Natural Gas Substitution - Victoria
Update 1 & 2By Bruce Barbour - Update 1 - February 2022, Update 2 July 2022
See earlier page on this matter here.
The State Government recently provided an update to the people and organisations that made submissions to the consultation process on progress to date in developing the Gas Substitution Roadmap.
Originally slatted to be released in late 2021, by February 2022 they are still a fair way from releasing the final Roadmap. This is as anticipated.
As I said it still hasn't been finalised however from the briefing it appears as though they are not going for compulsory full electrification of domestic and commercial natural gas use. The impression that I got was that they are seriously considering substituting natural gas methane with either bio-methane or bio-gas* even though they acknowledged that electrification provides the homeowner/building owner with the cheapest means of heating their house or office - saving hundreds of dollars a year.
I asked a question about whether the bio-gas/bio-methane option would require the growing of dedicated crops for the purpose - potentially displacing food crops. They indicated that they thought that sufficient gas could be generated from human and agricultural waste products.
───
• EXERCISE GOAL: Which different points in time, each given with a year, appear in the text on natural gas substitution in Victoria? List every one once.

• INFORMATION:
───
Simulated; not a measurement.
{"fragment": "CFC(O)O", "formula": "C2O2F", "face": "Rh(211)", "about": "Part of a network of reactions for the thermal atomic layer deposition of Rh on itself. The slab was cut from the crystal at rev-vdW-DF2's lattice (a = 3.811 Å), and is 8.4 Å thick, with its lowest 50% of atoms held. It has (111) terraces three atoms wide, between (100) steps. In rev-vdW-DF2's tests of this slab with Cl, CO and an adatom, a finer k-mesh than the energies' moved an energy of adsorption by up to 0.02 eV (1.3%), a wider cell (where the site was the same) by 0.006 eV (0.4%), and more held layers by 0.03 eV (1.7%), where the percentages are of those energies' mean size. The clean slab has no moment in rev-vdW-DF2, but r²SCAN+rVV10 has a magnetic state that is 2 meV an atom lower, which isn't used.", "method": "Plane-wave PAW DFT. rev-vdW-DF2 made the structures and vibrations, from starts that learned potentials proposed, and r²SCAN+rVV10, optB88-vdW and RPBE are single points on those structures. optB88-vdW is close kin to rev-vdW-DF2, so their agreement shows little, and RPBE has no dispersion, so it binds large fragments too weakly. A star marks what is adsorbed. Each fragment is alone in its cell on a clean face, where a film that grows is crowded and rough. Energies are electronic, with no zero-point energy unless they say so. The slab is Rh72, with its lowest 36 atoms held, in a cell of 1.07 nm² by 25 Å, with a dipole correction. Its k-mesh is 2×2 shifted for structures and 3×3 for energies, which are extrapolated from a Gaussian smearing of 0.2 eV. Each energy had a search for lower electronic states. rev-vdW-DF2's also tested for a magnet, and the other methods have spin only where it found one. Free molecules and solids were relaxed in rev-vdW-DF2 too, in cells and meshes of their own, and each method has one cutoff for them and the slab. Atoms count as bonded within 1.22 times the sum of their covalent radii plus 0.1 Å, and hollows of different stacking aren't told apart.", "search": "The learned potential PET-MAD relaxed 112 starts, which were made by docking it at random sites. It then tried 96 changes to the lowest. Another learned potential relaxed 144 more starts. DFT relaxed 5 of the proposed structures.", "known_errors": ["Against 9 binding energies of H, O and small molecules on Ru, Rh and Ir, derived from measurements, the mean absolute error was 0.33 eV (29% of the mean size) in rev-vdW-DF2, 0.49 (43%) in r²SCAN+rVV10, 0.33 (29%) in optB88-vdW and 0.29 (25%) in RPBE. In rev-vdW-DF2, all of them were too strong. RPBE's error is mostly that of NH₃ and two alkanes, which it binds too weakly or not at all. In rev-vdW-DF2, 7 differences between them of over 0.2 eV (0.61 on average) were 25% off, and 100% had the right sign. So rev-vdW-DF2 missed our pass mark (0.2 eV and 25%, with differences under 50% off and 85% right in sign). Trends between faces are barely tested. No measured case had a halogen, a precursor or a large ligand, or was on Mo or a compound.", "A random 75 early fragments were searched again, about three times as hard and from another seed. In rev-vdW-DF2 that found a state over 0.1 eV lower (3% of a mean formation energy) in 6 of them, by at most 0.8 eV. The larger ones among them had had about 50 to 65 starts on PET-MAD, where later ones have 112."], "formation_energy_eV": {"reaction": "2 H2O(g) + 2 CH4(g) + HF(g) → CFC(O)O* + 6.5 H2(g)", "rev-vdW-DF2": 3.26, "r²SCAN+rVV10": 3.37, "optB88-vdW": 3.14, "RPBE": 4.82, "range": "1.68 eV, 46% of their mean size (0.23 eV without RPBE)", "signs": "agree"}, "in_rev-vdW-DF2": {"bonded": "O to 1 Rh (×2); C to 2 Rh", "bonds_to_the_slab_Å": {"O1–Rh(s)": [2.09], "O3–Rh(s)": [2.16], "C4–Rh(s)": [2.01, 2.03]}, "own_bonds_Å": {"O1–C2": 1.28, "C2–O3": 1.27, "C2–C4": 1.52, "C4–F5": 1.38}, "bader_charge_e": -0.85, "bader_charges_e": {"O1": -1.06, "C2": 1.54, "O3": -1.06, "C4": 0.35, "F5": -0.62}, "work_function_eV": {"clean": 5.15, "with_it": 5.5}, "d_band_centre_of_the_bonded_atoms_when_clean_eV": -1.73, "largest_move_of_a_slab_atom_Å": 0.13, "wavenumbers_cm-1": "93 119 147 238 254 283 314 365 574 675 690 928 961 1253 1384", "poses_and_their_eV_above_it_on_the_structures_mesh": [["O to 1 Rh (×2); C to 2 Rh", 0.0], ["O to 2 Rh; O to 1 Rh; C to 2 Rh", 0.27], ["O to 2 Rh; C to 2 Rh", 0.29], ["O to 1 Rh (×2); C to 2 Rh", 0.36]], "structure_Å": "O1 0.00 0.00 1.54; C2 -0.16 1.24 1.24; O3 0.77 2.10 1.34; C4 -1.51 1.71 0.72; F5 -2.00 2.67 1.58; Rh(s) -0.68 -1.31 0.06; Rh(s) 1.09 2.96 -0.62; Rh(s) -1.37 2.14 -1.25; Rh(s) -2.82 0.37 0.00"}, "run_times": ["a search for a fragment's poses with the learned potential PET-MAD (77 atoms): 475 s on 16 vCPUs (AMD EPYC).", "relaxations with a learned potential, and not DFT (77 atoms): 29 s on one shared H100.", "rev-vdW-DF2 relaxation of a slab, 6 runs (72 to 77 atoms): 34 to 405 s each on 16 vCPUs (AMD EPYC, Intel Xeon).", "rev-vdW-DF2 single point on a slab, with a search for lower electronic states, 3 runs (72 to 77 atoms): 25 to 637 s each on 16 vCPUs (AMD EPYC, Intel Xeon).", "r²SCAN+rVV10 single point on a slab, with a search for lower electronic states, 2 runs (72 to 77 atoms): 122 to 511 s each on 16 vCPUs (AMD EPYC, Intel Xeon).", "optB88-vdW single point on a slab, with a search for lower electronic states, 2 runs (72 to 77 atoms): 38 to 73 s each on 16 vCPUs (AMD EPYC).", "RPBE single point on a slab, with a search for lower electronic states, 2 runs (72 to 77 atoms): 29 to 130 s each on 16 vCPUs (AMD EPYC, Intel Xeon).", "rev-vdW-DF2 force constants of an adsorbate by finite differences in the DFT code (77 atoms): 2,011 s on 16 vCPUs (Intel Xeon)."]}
───
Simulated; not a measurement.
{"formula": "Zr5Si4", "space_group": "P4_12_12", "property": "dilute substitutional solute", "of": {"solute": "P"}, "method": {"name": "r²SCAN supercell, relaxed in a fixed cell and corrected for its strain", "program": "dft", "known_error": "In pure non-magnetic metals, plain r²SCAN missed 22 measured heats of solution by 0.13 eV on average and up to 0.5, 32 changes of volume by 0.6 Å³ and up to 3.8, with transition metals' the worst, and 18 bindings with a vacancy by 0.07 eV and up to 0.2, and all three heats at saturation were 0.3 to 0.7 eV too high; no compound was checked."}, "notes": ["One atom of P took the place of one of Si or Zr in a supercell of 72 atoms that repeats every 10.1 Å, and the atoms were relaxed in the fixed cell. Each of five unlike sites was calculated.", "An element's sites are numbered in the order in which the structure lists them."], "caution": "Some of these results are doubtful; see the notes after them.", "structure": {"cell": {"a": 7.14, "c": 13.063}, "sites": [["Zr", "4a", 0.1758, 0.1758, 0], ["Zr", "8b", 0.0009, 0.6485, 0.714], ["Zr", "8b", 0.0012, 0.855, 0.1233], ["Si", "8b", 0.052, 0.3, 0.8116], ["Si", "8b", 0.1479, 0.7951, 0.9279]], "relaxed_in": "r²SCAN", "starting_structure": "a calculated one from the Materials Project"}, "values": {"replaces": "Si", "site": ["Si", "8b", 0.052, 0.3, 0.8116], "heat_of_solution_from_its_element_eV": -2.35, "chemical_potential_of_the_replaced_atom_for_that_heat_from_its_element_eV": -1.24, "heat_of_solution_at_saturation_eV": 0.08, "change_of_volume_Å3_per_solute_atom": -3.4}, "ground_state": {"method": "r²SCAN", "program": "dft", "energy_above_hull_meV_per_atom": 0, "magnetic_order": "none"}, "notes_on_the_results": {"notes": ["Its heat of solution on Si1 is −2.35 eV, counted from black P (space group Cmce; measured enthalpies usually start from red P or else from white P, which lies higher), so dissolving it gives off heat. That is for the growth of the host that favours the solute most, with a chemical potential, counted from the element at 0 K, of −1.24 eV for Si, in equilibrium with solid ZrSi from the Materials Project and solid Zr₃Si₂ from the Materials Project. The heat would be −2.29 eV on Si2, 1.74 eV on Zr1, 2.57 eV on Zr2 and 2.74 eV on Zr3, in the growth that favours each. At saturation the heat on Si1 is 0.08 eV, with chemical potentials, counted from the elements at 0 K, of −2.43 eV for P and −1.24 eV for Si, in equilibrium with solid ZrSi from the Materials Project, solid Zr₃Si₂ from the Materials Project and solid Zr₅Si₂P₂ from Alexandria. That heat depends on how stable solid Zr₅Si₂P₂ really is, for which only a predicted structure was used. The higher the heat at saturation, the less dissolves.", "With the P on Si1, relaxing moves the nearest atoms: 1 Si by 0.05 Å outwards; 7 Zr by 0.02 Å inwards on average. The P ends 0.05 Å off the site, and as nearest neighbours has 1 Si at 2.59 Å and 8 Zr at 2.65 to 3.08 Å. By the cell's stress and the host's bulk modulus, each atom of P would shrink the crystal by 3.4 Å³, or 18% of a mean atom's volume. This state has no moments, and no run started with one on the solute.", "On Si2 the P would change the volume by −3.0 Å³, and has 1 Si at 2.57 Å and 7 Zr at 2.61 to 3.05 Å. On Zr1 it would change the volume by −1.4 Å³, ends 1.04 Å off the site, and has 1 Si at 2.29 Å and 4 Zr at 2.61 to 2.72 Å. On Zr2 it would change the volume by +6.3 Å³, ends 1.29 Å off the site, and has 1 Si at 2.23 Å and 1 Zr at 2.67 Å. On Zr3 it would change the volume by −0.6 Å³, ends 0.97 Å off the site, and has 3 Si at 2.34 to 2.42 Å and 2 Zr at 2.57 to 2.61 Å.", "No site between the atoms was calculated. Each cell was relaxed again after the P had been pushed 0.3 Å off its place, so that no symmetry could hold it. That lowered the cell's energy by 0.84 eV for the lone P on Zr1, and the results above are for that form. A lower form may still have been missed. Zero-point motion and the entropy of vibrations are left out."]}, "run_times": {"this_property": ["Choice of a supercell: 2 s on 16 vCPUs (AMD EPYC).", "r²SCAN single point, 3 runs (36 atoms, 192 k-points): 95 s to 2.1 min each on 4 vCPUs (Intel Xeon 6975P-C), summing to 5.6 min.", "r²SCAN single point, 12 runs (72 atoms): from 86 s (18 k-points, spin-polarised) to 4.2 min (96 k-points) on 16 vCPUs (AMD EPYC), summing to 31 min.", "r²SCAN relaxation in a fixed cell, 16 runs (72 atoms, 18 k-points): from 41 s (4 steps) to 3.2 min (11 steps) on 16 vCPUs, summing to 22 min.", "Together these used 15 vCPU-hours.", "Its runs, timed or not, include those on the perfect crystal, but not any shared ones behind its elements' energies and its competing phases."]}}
───
• EXERCISE RESPONSE:
- February 2022
- July 2022
- late 2021